WHAT IS NEEDED
According to the article on Aston Villa fan protests, which match result served as the catalyst for the 1968 protest meeting?

PAGE EXTRACT
A section of Aston Villa fans have reached such a breaking point with their club's demise that they have launched protests at Villa Park.

The 'Out the Door on '74' movement prompted supporters to leave their seats early in Villa's Premier League defeat to Everton last week and similar action is planned for Sunday's Villa Park home match against Tottenham and the following home fixture against Chelsea.

Villa are not renowned for having the most militant fanbase in football, but they do have some history of rallying fans to bring about positive change.

John Russell can vividly remember helping to organise the first ever fans’ protest meeting at Aston Villa in 1968, which is believed to have been the first in the English game. With modern-day technology, football followers can come together to air their grievances in all manner of fanzines, internet forums and social media sites.

But in the late 1960s, there was no such platform for a diminishing fanbase to vent its frustration about the demise of its beloved club – until Russell and his friend Brian Evans became so disillusioned with Villa’s board that they took the unprecedented step of rallying fellow fed-up fans into action.

A woeful defeat to Preston on November 9 1968, which left the claret and blues marooned at the foot of the old Second Division table, was the catalyst, recalls Russell.

“We provisionally booked Birmingham Town Hall, which was going to cost us £200, then contacted the Birmingham Mail’s Bob Blackburn, who was the Villa reporter,” he explains.

“He came back and said ‘why don’t you hire Digbeth Civic Hall instead? It will only cost you half as much, it only holds half as many and if the Villa supporters wreck it, no-one will be too bothered. If they wreck the town hall, no-one will be too pleased’.”

Russell and Evans had no idea how successful the meeting would be, even when around 1,000 disgruntled Villans packed into the Digbeth venue on 21 November 1968. The size of the turnout merely prompted pangs of fear for the pioneering organisers who were unsure how to address the crowd or what to say. They needn’t have worried.

“In the end, it was solved by the directors of the Villa themselves, who sent the longest telegram in history,” remembers Russell.

“I wish I’d still got it. It really was three or four feet long. We gathered together in a back room with the crowd getting really restless because the platform had cleared and they wondered what the hell was happening.

“It was the most ambiguous telegram and we had no idea what it meant, but Brian Evans, who chaired the meeting, said ‘I don’t care what it says, just go out and say it says Aston Villa is up for sale’. So we did.”

Russell paints a picture of a board of directors years behind the times, with the interests of the club at heart but without the necessary nous to lead Villa into the future. (MMcK: Not much has changed 58 years on)

He admits that the inaugural public meeting in Villa’s history did not suddenly result in an overnight change with the old power-brokers instantly selling up . But the Villa fanatic, who made his first visit to Villa Park as a five-year-old for a reserve game in December 1944, believes it was a watershed moment.

“The club was going absolutely nowhere,” says Russell. “You can get the general idea how depressing things were.

“We just felt that the men in charge had lost the plot. We didn’t feel they had much idea about how to run a football club. 

"The sheer number of people at our meeting and our collective frustration was the kick up the backside that they needed.

 

“They took it as a signal that perhaps they weren’t up to it, which they weren’t.”

After tentative enquiries but no firm offers from several half-interested parties, the board traded their shares to one Herbert Douglas Ellis, then a director at Birmingham City, for a reported £55,000 in December 1968.

AVAILABLE DATA
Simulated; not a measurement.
{"formula": "BaTb2NiO5", "space_group": "Immm", "property": "refractive index and optical absorption", "method": {"name": "r²SCAN+U by independent particles, moved to HSE06's gap, without excitons, local fields, phonons or spin–orbit coupling", "program": "our DFT code", "known_error": "We have no test on magnets or with 4f electrons held in the core, and in our tests on 54 other crystals with direct gaps over 1.2 eV, it missed the refractive index measured below the gap by 3% on average."}, "notes": ["In a magnet one shift for all transitions is crude, and those within an ion's own shell, which colour many such crystals, are missing. The 4f electrons of Tb are held in the core, so every transition from or to them is missing, and the real crystal can absorb light below these onsets.", "The onsets share the error of HSE06's gap. In our tests on 44 magnetic insulators of 3d metals, HSE06 missed the measured gap, mostly an edge of absorption, by 0.7 eV on average, and was usually too wide.", "The remaining notes are on the crystal's structure and ground state.", "Tb is calculated as trivalent, with its 4f electrons held in the core, so their moment and levels are left out. Its PAW file is pslibrary's, regenerated with an added f projector that was set by agreement with VASP.", "Tb's filled 4f level can really lie above the anions' bands, and narrow the gap greatly.", "In our tests on oxides of divalent Mn or Ni, the gap in r²SCAN with a U was mostly too narrow, by up to 1.8 eV.", "r²SCAN+U can choose the wrong magnetic order, or give one to a crystal that really has none."], "caution": "Some of these results are doubtful; see the notes after them.", "values": {"refractive_index_at_long_wavelengths": 2.03, "electronic_permittivity": 4.11, "refractive_index_at_589_nm": 2.07, "refractive_index_at_589_nm_by_polarisation": {"along a": 2.06, "along b": 2.05, "along c": 2.09}, "birefringence_at_long_wavelengths": 0.035, "birefringence_at_589_nm": 0.038, "abbe_number": 35, "onset_of_direct_absorption_at_1_per_μm_eV": 4.55, "onset_above_band_gap_eV": 0.94, "onset_of_direct_absorption_at_10_per_μm_eV": 5.05, "direct_absorption_at_589_nm_per_μm": 0, "efficiency_of_an_ideal_solar_cell_0.5_μm_thick_by_direct_absorption_percent": 0.0}, "structure": {"cell": {"a": 3.775, "b": 5.781, "c": 11.396}, "sites": [["Ba", "2a", 0, 0, 0], ["Tb", "4j", 0.5, 0, 0.2971], ["Ni", "2c", 0.5, 0.5, 0], ["O", "2d", 0.5, 0, 0.5], ["O", "8l", 0, 0.2401, 0.3512]], "relaxed_in": "r²SCAN+U (U = 2.4 eV on Ni)", "starting_structure": "a calculated one from the Materials Project"}, "ground_state": {"method": "r²SCAN+U", "program": "our DFT code", "energy_above_hull_meV_per_atom": 3, "magnetic_order_without_4f_moments": "antiferromagnetic"}, "notes_on_the_results": {"notes": ["Every transition is moved up by 0.91 eV, which makes the least direct gap 3.82 eV, as in HSE06. The band gap in HSE06 is 3.61 eV, and without phonons nothing is absorbed between the two.", "The transition across r²SCAN+U's least direct gap is forbidden or nearly so: its Kane energy 2|p|²/m is under 0.01 eV. No transition at that point up to 3.0 eV higher has a mean Kane energy of 1 eV.", "Direct absorption that is under 1 per μm, but can still matter in a thick piece, begins at the least direct gap of 3.82 eV.", "Some polarisation reaches 1 per μm at 4.34 eV, and at 4.61 eV all of them do, a spread of 0.26 eV. By axis, it is first reached at 4.34 eV along a, 4.56 eV along b and 4.59 eV along c.", "Up to 11 eV, the mean ε₂, smoothed, has peaks of 5.1 at 8.2 eV and 5.9 at 9.4 eV.", "The order of its spins splits polarisations that the given structure makes alike, so the spread of the onsets is unsure, and the birefringence may owe something to that order."]}, "run_times": {"this_property": ["Our DFT code, HSE06 single point with band energies (18 atoms, 30 k-points, bands at 5 k-points, spin-polarised): 4.5 min on 16 vCPUs (AMD EPYC).", "Our DFT code, r²SCAN+U single point with independent-particle optics, 2 runs (18 atoms, 180 k-points, spin-polarised): 37 s (1 k-point for the optics, 69 empty bands) and 19 min (94 empty bands) on 16 vCPUs (AMD EPYC).", "Together these used 6.6 vCPU-hours."]}}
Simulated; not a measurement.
{"formula": "YCoNiB2", "space_group": "I-4m2", "property": "relaxed structure and formation energy", "method": {"name": "r²SCAN", "program": "dft", "known_error": "On alloys and other crystals with few anions or none in our tests, it missed measured formation enthalpies by 0.05 eV per atom and volumes by 1.5% on average. Its competing phases and elements may have used any of our builds. Put on one zero, their energies agreed within 0.13 meV per atom in nine of ten, but about one magnetic run in fifty ended in another state."}, "notes": ["A learned potential took the relaxation's first steps, and DFT finished it. No distortion of lower symmetry was looked for, except any that an order of spins or orbitals brings, so the crystal may be unstable against one.", "The hull is built from a list of measured and predicted phases of these elements, in the same method. Most of those were relaxed by a learned potential and then loosely by DFT, which in a few left the potential's cell as it was.", "In our tests the cohesive energies of 22 transition metals missed by 0.4 eV per atom on average, and a compound carries its elements' errors in proportion.", "The states at the Fermi level are averaged over about 0.1 eV.", "Our list of phases has no other structure of this formula, so none was compared.", "r²SCAN puts the magnetic metals Cr, Fe and Co too low in energy beside many of their compounds, so one that has been made can seem unstable, most of all where that element is among its competing phases. In our tests, the formation energies of CoSb, Co₂P, Zr₂Co, HfCo₂, FeGe, FeSi and Cr₃Si lay about 0.1 to 0.2 eV per atom above measured ones, but those of Pt's alloys with Cr or Fe (CrPt₃, FePt, FePt₃ and Fe₃Pt) lay about as far below."], "values": {"formation_energy_eV_per_atom": -0.51, "energy_above_hull_meV_per_atom": 50, "cohesive_energy_eV_per_atom": 5.69, "band_gap_eV": 0.0, "states_at_fermi_level_per_eV_per_atom": 0.42, "unenhanced_sommerfeld_coefficient_mJ_per_K2_per_mol_of_atoms": 1.0, "density_g_per_cm3": 6.47, "volume_Å3_per_atom": 11.71, "magnetic_order": "none", "dimensions_of_bonding": 3, "is_polar": false, "nearest_neighbours_Å": {"Co–B": 2.01, "Ni–B": 2.01, "Y–B": 2.83}, "neighbours": {"Y": "8 B at 2.83 Å, 4 Co at 2.98 Å, 4 Ni at 2.98 Å and 4 Y at 3.48 Å [YB₈ cube; 2 more B at 3.43 Å]", "Co": "4 B at 2.01 Å, 4 Ni at 2.46 Å and 4 Y at 2.98 Å [CoB₄ tetrahedron, angles 105 to 120°]", "Ni": "4 B at 2.01 Å, 4 Co at 2.46 Å and 4 Y at 2.98 Å [NiB₄ tetrahedron, angles 105 to 120°]", "B": "2 Co at 2.01 Å, 2 Ni at 2.01 Å and 4 Y at 2.83 Å"}, "shortest_distances_of_other_pairs_Å": {"Co–Co": 3.48, "Ni–Ni": 3.48}, "lowest_mixture_of_other_formulas": [{"formula": "YCo2B2", "space_group": "I4/mmm", "share_of_atoms": 0.5, "formation_energy_eV_per_atom": -0.526, "structure_is_from": "the Materials Project"}, {"formula": "YNi2B2", "space_group": "C2/c", "share_of_atoms": 0.5, "formation_energy_eV_per_atom": -0.594, "structure_is_from": "the Materials Project"}], "energy_above_that_mixture_meV_per_atom": 50}, "structure": {"cell": {"a": 3.482, "c": 9.659}, "sites": [["Y", "2a", 0, 0, 0], ["Co", "2c", 0, 0.5, 0.25], ["Ni", "2d", 0, 0.5, 0.75], ["B", "4e", 0, 0, 0.3548]], "relaxed_in": "r²SCAN", "before_relaxation": {"source": "a calculated one from the Alexandria database", "space_group": "I-4m2", "cell": {"a": 3.505, "c": 9.631}, "sites": [["Y", "2a", 0, 0, 0], ["Co", "2c", 0, 0.5, 0.25], ["Ni", "2d", 0, 0.5, 0.75], ["B", "4e", 0, 0, 0.3581]]}}, "notes_on_the_results": {"notes": ["The formation energy is relative to hcp Y (ferromagnetic in r²SCAN, unlike the real metal; the moments lower that metal by about 40 meV per Y atom), ferromagnetic fcc Co (lower in r²SCAN than its usual form), ferromagnetic fcc Ni and α-rhombohedral B.", "No lower state came from starting with parallel or opposed spins."]}, "run_times": {"relaxation_and_ground_state": ["The learned potential PET-OMat, first guess at the structure, which DFT may not use (5 atoms): 7 s on 4 vCPUs (Intel Xeon).", "r²SCAN single point, 8 runs: from 6 s (5 atoms, 576 k-points, light settings) to 23 s (10 atoms, 288 k-points, spin-polarised, light settings) on 4 vCPUs, summing to 96 s.", "r²SCAN single point (10 atoms, 288 k-points, spin-polarised, light settings): 13 s on 16 vCPUs (AMD EPYC).", "r²SCAN relaxation (5 atoms, 800 k-points, 6 steps): 22 s on 4 vCPUs (Intel Xeon).", "r²SCAN single point with band energies (5 atoms, 800 k-points, bands at 348 k-points): 15 s on 4 vCPUs (Intel Xeon).", "Together these used 13 vCPU-minutes."]}}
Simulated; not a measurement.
{"material": "amorphous Si₆₉Ge₃₁ oxide", "nominal_atomic_percent": {"Ge": 10.33, "O": 66.67, "Si": 23.0}, "how_its_cells_were_made": "The learned potential PET-MAD-S 1.6 cooled 6 melts of about 100 atoms (starting temperature 4000 to 4500 K) at 88 to 99 K/ps, with its pressure corrected to DFT's, to 45% of their starting temperature, and then to 300 K in a few ps. VASP, in r²SCAN+rVV10 without spin, then relaxed each glass's atoms and volume at 0 K. Springs kept the hot anions from pairing. So fast a quench leaves more disorder than a real glass has, and the composition may really crystallise or unmix.", "cell": "Number 4 of 6. One cell's values scatter about the glass's.", "atoms_in_the_cell": {"Ge": 10, "O": 66, "Si": 23}, "structure": {"method": "A learned potential's quench, last relaxed in r²SCAN+rVV10 by our DFT code.", "cubic_cell_side_angstrom": 11.4, "positions_angstrom": {"Ge": [[6.76, 9.68, 2.52], [9.05, 6.15, 2.65], [6.76, 4.04, 3.53], [3.18, 9.96, 0.7], [3.39, 0.48, 5.76], [2.69, 2.55, 9.78], [0.26, 9.41, 1.3], [4.98, 4.48, 8.67], [7.16, 6.94, 8.88], [4.98, 2.94, 5.85]], "O": [[2.22, 0.56, 4.4], [0.93, 7.0, 4.67], [6.78, 11.4, 2.18], [3.29, 7.5, 3.61], [6.74, 9.06, 0.87], [3.56, 4.08, 9.65], [10.31, 6.65, 9.77], [9.21, 1.13, 2.66], [9.92, 2.25, 9.41], [9.55, 2.84, 0.63], [2.54, 4.99, 4.3], [10.77, 4.39, 10.5], [3.77, 2.82, 4.63], [9.97, 7.25, 3.59], [0.76, 8.36, 9.37], [10.64, 4.57, 8.02], [11.25, 9.84, 7.37], [3.5, 5.2, 0.88], [5.59, 6.12, 8.8], [8.11, 4.58, 10.93], [8.24, 4.96, 3.63], [1.11, 2.88, 9.07], [7.12, 8.52, 8.16], [4.65, 8.52, 7.43], [0.8, 8.59, 2.71], [4.94, 1.2, 6.19], [5.47, 4.86, 2.68], [5.51, 10.71, 8.61], [10.63, 10.57, 2.03], [8.46, 6.1, 8.04], [9.72, 0.46, 0.05], [9.02, 10.5, 6.13], [10.97, 9.31, 4.87], [6.36, 3.53, 9.13], [7.48, 0.65, 4.62], [3.46, 10.17, 5.94], [6.41, 3.68, 5.2], [1.35, 6.44, 11.06], [2.08, 1.25, 6.74], [3.74, 1.3, 9.12], [1.04, 2.84, 4.84], [2.38, 2.86, 2.55], [7.91, 7.13, 1.83], [4.14, 10.76, 10.91], [1.96, 8.27, 7.08], [6.47, 10.11, 6.19], [5.72, 6.48, 0.6], [1.16, 4.04, 0.7], [10.91, 7.17, 7.34], [3.42, 10.23, 2.45], [5.44, 8.77, 3.21], [5.71, 3.84, 0.26], [3.65, 8.27, 1.06], [10.85, 8.25, 0.3], [1.46, 6.1, 2.25], [9.98, 5.38, 1.39], [7.01, 2.53, 2.72], [11.15, 0.49, 5.59], [2.43, 1.93, 0.01], [7.86, 9.57, 3.9], [1.5, 10.16, 0.31], [2.96, 10.22, 8.56], [0.29, 1.57, 1.58], [4.44, 4.03, 7.08], [7.56, 1.97, 10.71], [7.64, 7.34, 10.5]], "Si": [[0.15, 7.39, 10.51], [6.92, 3.47, 10.64], [2.38, 3.41, 4.07], [11.32, 8.05, 3.97], [3.22, 9.26, 7.26], [5.09, 5.09, 1.11], [9.6, 4.39, 0.19], [1.53, 2.56, 1.22], [5.96, 9.49, 7.59], [4.09, 11.12, 9.32], [0.49, 8.4, 7.77], [10.61, 10.41, 5.99], [7.69, 10.54, 5.22], [6.98, 7.48, 0.56], [9.17, 1.81, 10.79], [11.01, 3.48, 9.19], [10.07, 6.1, 8.26], [2.09, 6.42, 3.71], [3.92, 8.65, 2.66], [10.32, 0.69, 1.57], [7.64, 1.08, 3.05], [1.9, 5.47, 0.84], [1.13, 1.31, 5.39]]}}, "density": {"method": "The volume that VASP's r²SCAN+rVV10 gave after the learned potential's quench.", "known_error": "It was 4% from the measured density (root mean square) in 45 oxide glasses and dense films.", "g_per_cm3": 2.72}, "thermal_conductivity": {"method": "Calculated by the harmonic theory of Allen and Feldman, in r²SCAN+rVV10 without spin, by our plane-wave PAW DFT code. That relaxed the cell's atoms again at its volume, to 0.003 eV/Å, and found its force constants by perturbation theory, at 500 eV and Γ. They were interpolated to 4×4×4 wavevectors, with the long-ranged forces of the Born charges. A mode's diffusivity sums its couplings to the others by the heat flux, and we gave that sum's delta function a Gaussian's standard deviation of 1.5 meV, which is four spacings of the lower half of the modes. The modes have Bose–Einstein statistics, and the structure is frozen at every temperature. Anharmonicity, the long free paths of sound waves, any electrons' heat and a film's interfaces are left out.", "known_error": "It usually reads low, and it failed its check on films. For about 55 bulk oxide glasses at room temperature, it gave a median 0.8 of the measured value, and 0.65 to 1.1 for eight in ten. About a quarter of those were measured as diffusivities, which we multiplied by our own heat capacities. For 19 oxide and nitride films the median was 0.8 too, but that range was 0.5 to 1.6, and it predicted the changes between one laboratory's films no better than assuming none. In–Zn and In–Ga–Zn oxides read 0.45 to 0.75, and no oxide of Hf or Zr could be checked. Other temperatures are nearly unchecked, and the cold values can be much lower still, as Si₃N₄'s was at 100 K.", "at_300_k_w_per_m_k": 0.69, "along_x_y_and_z_at_300_k_w_per_m_k": [0.801, 0.73, 0.539], "by_temperature_w_per_m_k": {"100 K": 0.386, "150 K": 0.511, "200 K": 0.591, "250 K": 0.648, "300 K": 0.69, "400 K": 0.749, "500 K": 0.786, "600 K": 0.811}}, "dielectric_response": {"method": "Perturbation theory in r²SCAN+rVV10 by our DFT code, on a shifted 2×2×2 mesh, with the ions' part from the harmonic modes at Γ. One soft mode can dominate that part in a cell.", "known_error": "These weren't themselves checked against measurements. In 356 oxide cells both constants were a median 2% above those of a method in VASP, whose static constant erred by about 25% against measured oxides. That one was 1.6 to 1.8 times too high for five of nine films with much La or Zr, and only 0.4 to 0.6 of the four highest measured constants, those of Nb₂O₅, SrTa₂O₆, LaLuO₃ and a bismuth borate.", "electronic_dielectric_constant": 2.3, "static_dielectric_constant": 4.27, "mean_born_charges_e": {"Ge": 3.17, "O": -1.59, "Si": 3.19}}, "run_times": ["r²SCAN+rVV10 relaxation, perturbation theory with a field and Allen–Feldman sums in our DFT code (99 atoms): 492 s on 16 vCPUs (AMD EPYC)."]}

EXPECTED ANSWER
A woeful defeat to Preston on November 9 1968.